Taylor realized to answer that question she needed to be more honest with herself and others in her personal life, and she made the choice to come out as a lesbian, end a long-term relationship with a male partner, and begin her journey as a single mom of two kids. It was a difficult time—but a necessary step in her own self-discovery.
After five years managing D&I at Cisco she accepted a senior diversity leader position at Genentech, where she was later promoted to head of diversity, inclusion, and innovation. Her work there included serving as a strategist and business partner to large global organizations, developing multi-year D&I strategies and initiatives, and creating programs for diverse emerging leaders.
Late last year, Taylor accepted the position as chief diversity officer at Workday.

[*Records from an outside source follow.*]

DFT results

## Zr2CoSi2 (space group C2/m), uniaxial strain ε = +1.6% along [010]
PET-MAD-S 1.6 (machine-learned potential) results
energy relative to the unstrained structure: 1.887 meV/atom
σ_uniaxial (tensile > 0): 2.402 GPa

## Mo2Cr3Fe (space group R-3m)
DFT-r2SCAN results
near-Fermi-level density of states (DOS, window half-width ≈ 0.2 eV): 1.352 states/eV per atom

## ScAlN2 (space group Amm2)
DFT-PBEsol results
volume: 10 Å3/atom

## Ga3AsBi2 (space group Cmc21)
DFT-PBEsol results
E_f: 0.0 eV/atom

## CZTSe (Cu2ZnSnSe4) (space group I-42m), +1% isotropic strain within the (110) plane
DFT-r2SCAN results
ε_⊥ (normal to the (110) plane): -0.777 %

## NiWSe4 (space group P2/c)
BEEF-vdW results
near-Fermi-level density of states (DOS, window half-width ≈ 0.4 eV): 0.697 states/eV per atom

## CaPt2BP (space group I4mm)
DFT-r2SCAN results
near-Fermi-level density of states (DOS, window half-width ≈ 0.2 eV): 0.399 states/eV per atom
polarization-averaged intraband plasma energy: 3.059 eV
Drude ħω_p (ab-plane component): 2.350 eV
c-axis unscreened plasma energy: 4.127 eV
direction-averaged ρλ: 23.70 10⁻¹⁶ Ω m²
resistivity–mean free path product in the basal plane: 35.89 10⁻¹⁶ Ω m²

## ScRh2NiB (space group P4/mmm), +3% isotropic strain within the (110) plane
DFT-r2SCAN results
near-Fermi-level density of states (DOS, window half-width ≈ 0.2 eV): 0.062 states/eV per atom
energy relative to the unstrained structure: 24.06 meV/atom
half-trace of the in-plane stress tensor (compression negative): 9.568 GPa

## YCu3P (space group P4mm)
rSCAN results
volume: 15 Å3/atom

## FePb (space group Cmmm)
AM05 results
total magnetic moment per atom: 1.2 Bohr magnetons per atom

## NaInSnF6 (space group P312)
DFT-PBEsol results
softest optical mode frequency at q = 0 (negative if unstable): 51.16 cm-1

## TaZn3 (space group P4/mmm)
DFT-r2SCAN results
volume: 15 Å3/atom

| formula | space group | system | theory | remark | result | measured |
|---|---|---|---|---|---|---|
| diaspore (AlO(OH)) | Pnma | temperature: 300 | r²SCAN | - | phonon thermal conductivity κ_ph in the direction where it is highest, from the Boltzmann equation with r2SCAN at 300 K 44.03 W m-1 K-1; Tr(κ_L)/3 of the isotopically pure material at 300 K (BTE, r2SCAN functional) 29.05 W m-1 K-1; r2SCAN BTE 4ph share of heat-carrying phonon scattering at T = 300 K 5.0 %; phonon mean free path at 50% cumulative lattice thermal conductivity at 300 K (BTE, r2SCAN) 28.2 nm; lattice thermal conductivity along the a axis at 300 K from the Boltzmann transport equation with r2SCAN 21.58 W m-1 K-1; phonon thermal conductivity along b at 300 K from r²SCAN Boltzmann transport calculations 21.30 W m-1 K-1 | AlO(OH) (Pmn21): thermal conductivity 10.9 W/(m K) (polycrystal, 295 K, time-domain thermoreflectance) |
| chalcopyrite CdSnP2 | I-42d | temperature: 300 | r²SCAN+rVV10 | - | phonon thermal conductivity κ_ph in the direction where it is highest, from the Boltzmann equation with r2SCAN at 300 K 16.87 W m-1 K-1; Tr(κ_L)/3 of the isotopically pure material at 300 K (BTE, r2SCAN functional) 17.52 W m-1 K-1; r2SCAN BTE 4ph share of heat-carrying phonon scattering at T = 300 K 18.7 %; phonon mean free path at 50% cumulative lattice thermal conductivity at 300 K (BTE, r2SCAN) 312.5 nm; lattice thermal conductivity along the a axis at 300 K from the Boltzmann transport equation with r2SCAN 16.69 W m-1 K-1; phonon thermal conductivity along b at 300 K from r²SCAN Boltzmann transport calculations 16.69 W m-1 K-1 | thermal conductivity 14 W/(m K) (chalcopyrite, 300 K) |
| ThMnSbN | P4/nmm, #129 | temperature: 300 | r²SCAN | without scattering by spins | phonon thermal conductivity κ_ph in the direction where it is highest, from the Boltzmann equation with r2SCAN at 300 K 10.56 W m-1 K-1; Tr(κ_L)/3 of the isotopically pure material at 300 K (BTE, r2SCAN functional) 7.94 W m-1 K-1; lattice thermal conductivity along the a axis at 300 K from the Boltzmann transport equation with r2SCAN 10.56 W m-1 K-1; phonon thermal conductivity along b at 300 K from r²SCAN Boltzmann transport calculations 10.56 W m-1 K-1; phonon thermal conductivity along the c axis at 300 K from r2SCAN Boltzmann transport calculations 2.62 W m-1 K-1 | - |
| 2H-AuAlO2 | P63/mmc | temperature: 300 | r²SCAN | - | phonon thermal conductivity κ_ph in the direction where it is highest, from the Boltzmann equation with r2SCAN at 300 K 39.63 W m-1 K-1; Tr(κ_L)/3 of the isotopically pure material at 300 K (BTE, r2SCAN functional) 38.12 W m-1 K-1; r2SCAN BTE 4ph share of heat-carrying phonon scattering at T = 300 K 11.7 %; phonon mean free path at 50% cumulative lattice thermal conductivity at 300 K (BTE, r2SCAN) 48.4 nm; lattice thermal conductivity along the a axis at 300 K from the Boltzmann transport equation with r2SCAN 39.63 W m-1 K-1; phonon thermal conductivity along b at 300 K from r²SCAN Boltzmann transport calculations 39.63 W m-1 K-1 | - |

DFT-r2SCAN predicts that pyrochlore yttrium iridate has a lead of the lowest order, collinear or not, over parallel spins of 0.0 meV per magnetic atom.
DFT-r2SCAN gives hexagonal Mn₅Si₃ a lead of the lowest order, collinear or not, over parallel spins of 0.0 meV per magnetic atom.
DFT-r2SCAN predicts that Cr5Se6S2 in P-3m1 has a lead of the lowest order, collinear or not, over parallel spins of 12 meV per magnetic atom.
DFT-r2SCAN predicts that CoNb3S6 in P6322 has a lead of the lowest order, collinear or not, over parallel spins of 10 meV per magnetic atom.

Calculated properties

Cu at the Σ9 (221)[1-10] symmetric tilt grain boundary in fcc Rh, one solute atom per 0.87 nm² by r²SCAN (remark: only its sign was checked against measurements; the host has moments that may be an artifact) → ΔW_sep per solute atom (Rice-Wang), solute at the most stable site of either fracture surface, negative for embrittlement -0.46 eV, change in the Griffith work of interfacial separation due to the solute (most stable site on either fracture surface) -0.09 J/m²
gaseous Ag(CNMe), name: (methyl isocyanide)silver by B2GP-PLYP-D3(BJ)//ωB97X-D3(BJ) (remark: not checked against measurements) → ionisation energy (vertical) 5.67 eV, first adiabatic ionization energy 5.40 eV, vertical electron affinity 0.14 eV, adiabatic EA with the anion optimized to a complex of weakly interacting fragments 1.33 eV, anion VDE (anion is a weakly bound complex of fragments) 1.59 eV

| Compound | Symmetry | System | Functional | Remark | E_form [eV atom⁻¹] |
|---|---|---|---|---|---|
| Ge₂SbGaS₅ | P3m1, no. 156 | - | PET-MAD-S 1.6 (machine-learned potential) | doubtful: it includes the strain energy of another functional's geometry | -0.32 |
| CdBe₃SSe₃ | R3m, no. 160 | - | WC | - | -0.73 |
| ScGeGaTe₄ | I4̄m2, no. 119 | - | PET-MAD-S 1.6 (machine-learned potential) | - | -0.47 |
| Li₁₆Ta₂N₈O | R3̄, no. 148 | - | SevenNet-0 (machine-learned potential) | - | -0.95 |
| PtIrNi₂Si₄ | Pm, no. 6 | - | PBE | doubtful: it includes the strain energy of another functional's geometry | -0.58 |
| hexagonal FeTe | P63/mmc | started as P63/mmc | LAK | doubtful: it includes the strain energy of another functional's geometry | 0.44 |
| Mg3V2Ga | Fd-3m | - | PBE | - | 0.05 |
| ScV₂N₂I | P6̄m2, no. 187 | - | TPSS | doubtful: it includes the strain energy of another functional's geometry | -0.71 |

First-principles data

r2SCAN predicts that Y4Ru3Zn (P4/mmm, No. 123) has a high-energy cut-off of the phonon spectrum of 28 meV.
r2SCAN predicts that NiSi2P3 (Imm2, No. 44) has a high-energy cut-off of the phonon spectrum of 64 meV.
PBEsol with spin–orbit coupling predicts that Sc5Bi4Se (I4/mmm, No. 139) has a high-energy cut-off of the phonon spectrum of 29 meV.
PBEsol gives YRhB4 (Pbam, No. 55) a high-energy cut-off of the phonon spectrum of 110 meV.
PBEsol on HSE06 bands with spin–orbit coupling gives valence-band holes in sphalerite-type cadmium telluride a high-energy cut-off of the phonon spectrum of 20 meV.
r2SCAN gives HoPd2Ge2 (I4/mmm) a high-energy cut-off of the phonon spectrum of 35 meV.
r2SCAN gives NiPd3Si4 (P21/m) a high-energy cut-off of the phonon spectrum of 51 meV.
r2SCAN gives La6Mg23C (Fm-3m, No. 225) a high-energy cut-off of the phonon spectrum of 37 meV.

First-principles data

CdTaS2 (P63/mmc, no. 194) / r²SCAN, for the best-conducting or the mean polarisation / lowest plasmon resonance energy (max-conductivity or avg. polarization): 1.66 eV
Ba2NbO4 (I4/mmm, no. 139) / r²SCAN+rVV10, for the best-conducting or the mean polarisation / lowest plasmon resonance energy (max-conductivity or avg. polarization): 1.80 eV
Mg2HfAl5B4 (P-6m2, no. 187), wavelength: 532, thickness: 10 / PBEsol, for the best-conducting or the mean polarisation / lowest plasmon resonance energy (max-conductivity or avg. polarization): 7.33 eV
KBaTa2O6 (Fm-3m) / r²SCAN, for the best-conducting or the mean polarisation / lowest plasmon resonance energy (max-conductivity or avg. polarization): 1.90 eV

Computed values

When Pb2Ba3 in #96 is calculated with PBE+D3(BJ), the mean atomic volume is 42.0 Å3/atom.
We ran r2SCAN on Ta3Mo2N5 in #166 (at 20 GPa) and found that its mean atomic volume is 9.9 Å3/atom.
We ran PBEsol on GaCr2C MAX phase (-1.5% uniaxial strain along [1-100]) and found that its mean lateral strain ε_lat is 0.356 %.
We ran PBE on cubic Cs3Sb (-3% uniaxial strain along [110], other dimensions held) and found that its ⟨d_NN⟩ is 3.955 Å, its smallest first-neighbour distance of cesium is 3.951 Å and its maximum first-shell Cs–neighbour separation r_max is 4.048 Å.
When Zn2PH in #187 is calculated with PBEsol, the formation enthalpy is 0.14 eV/atom.
When ZnHgS2 in #156 is calculated with PET-OMat-S (machine-learned potential), the formation enthalpy is -0.43 eV/atom.
We ran PBE on hexagonal-diamond Ge in P63/mmc (-1.2% biaxial strain in the (0001) plane) (remark: without LO-TO splitting) and found that its ω_max(Γ) is 286 cm-1. Measurements on unstrained Ge (4-layer polytype, P63/mmc) find a highest zone-centre phonon of 299 cm⁻¹ (powder, Raman).
When AlTaSe4 in P-6m2 is calculated with TPSS (remark: doubtful: it includes the strain energy of another functional's geometry), the formation enthalpy is -0.59 eV/atom.
When Mo2SSe3 in #156 (+3.6% uniaxial strain along [0001], other dimensions held) is calculated with PBE+D3(BJ), the m_e* is 0.70 m₀.
When Si2N2O in Cmc21 (+0.5% biaxial strain in the (001) plane) is calculated with PBE+D3(BJ), the hole conductivity effective mass (directional harmonic mean) is 2.201 m₀.
When Zn3NbLi4O8 in #166 is calculated with SevenNet-l3i5 (machine-learned potential), the bulk elastic modulus is 93 GPa.
We ran r2SCAN on SnZnO2 in P3m1 and found that its formation enthalpy is -1.23 eV/atom.
When L11 CuNi is calculated with PBEsol, the mean atomic volume is 10.8 Å3/atom.
We ran LDA on SnGeTe2 in #8 (+3.6% shear strain between [001] and [010]) (remark: doubtful: so small a gap may close between the k-points) and found that its computed band-gap energy is 0.05 eV.
When VNbN2 in #156 (+1% uniaxial strain along [1-100]) is calculated with vdW-DF-cx (remark: doubtful: the average over energy may be far from the value at the Fermi level itself, and can even change the other way), the N(E) within ~0.2 eV of E_F is 0.556 states/eV per atom.
When a 2D form of SnZrSe4 is calculated with PBE, the frequency of the lowest Γ-point optical mode (negative values denote imaginary frequencies) is 17.44 cm-1.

formula & symmetry & case & method & remark & result \\
\hline
CaBiO2I & Cmcm & N substituting for O, 1 in 12 & DFT-HSE06 & doubtful: it includes the strain energy of another functional's geometry & ΔE_sub 5.21 eV \\
Sn3Te2S2 & C2/m, No. 12 & - & DFT-PBEsol & - & lowest zone-centre optic mode frequency (negative when imaginary) 53.37 1/cm \\
CaMgCu(100) slab & P4/nmm, No. 129 & film thickness 16.9 Å & DFT-HSE06 & - & vacuum work function 3.02 eV \\
In3Se4 & - & neutral selenium vacancy (6-fold site) in a sheet, 28-atom simulation cell & r2SCAN+SOC & doubtful & vacuum work function 5.09 eV \\
Eu2Co3RuSi4 & C222, No. 21 & - & SevenNet-l3i5 (machine-learned potential) & - & bulk modulus K 107 GPa \\
Cd2HgZnS4 & Pmm2 & neutral Zn-on-Cd antisite, 32-atom cell & DFT-r2SCAN & - & avg. 1NN radial relaxation around the defect (+ outward, − inward) -0.168 Å; largest displacement of a host atom 0.175 Å \\
SrMg5In6(010) slab & Cmmm, No. 65 & film thickness 7.1 Å & DFT-HSE06 & doubtful: it includes the strain energy of another functional's geometry & surface energy per unit area 0.70 J/m2 \\
ZrCoC & P-62m, No. 189 & - & DFT-r2SCAN & - & volume per atom 11.4 Å^3/atom \\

So how do you get people across an organization to think and talk about D&I? Start with the notion that everyone is diverse, and don’t limit the concept to people who are typically defined as minorities or underrepresented groups, Taylor says. Your efforts have to be inclusive of all people.
“Seeing diversity through the lens that diversity simply means ‘difference,’ you quickly get everyone realizing we all have a connection to diversity—we are all different, therefore we are all diverse,” explains Taylor. “It is often when we treat diversity as if it only pertains to certain groups, that the topic feels exclusive and not relevant to everyone. Our goal is to value inclusion, belonging, and equity for all.”
“When we lead with curiosity and empathy, we can quickly appreciate the power in the difference that we all bring to workplace,” Taylor adds. “My goal is to get us to appreciate the beauty in the uniqueness within each of us, and to use that to our advantage to create endless possibilities and create a better world for everyone.”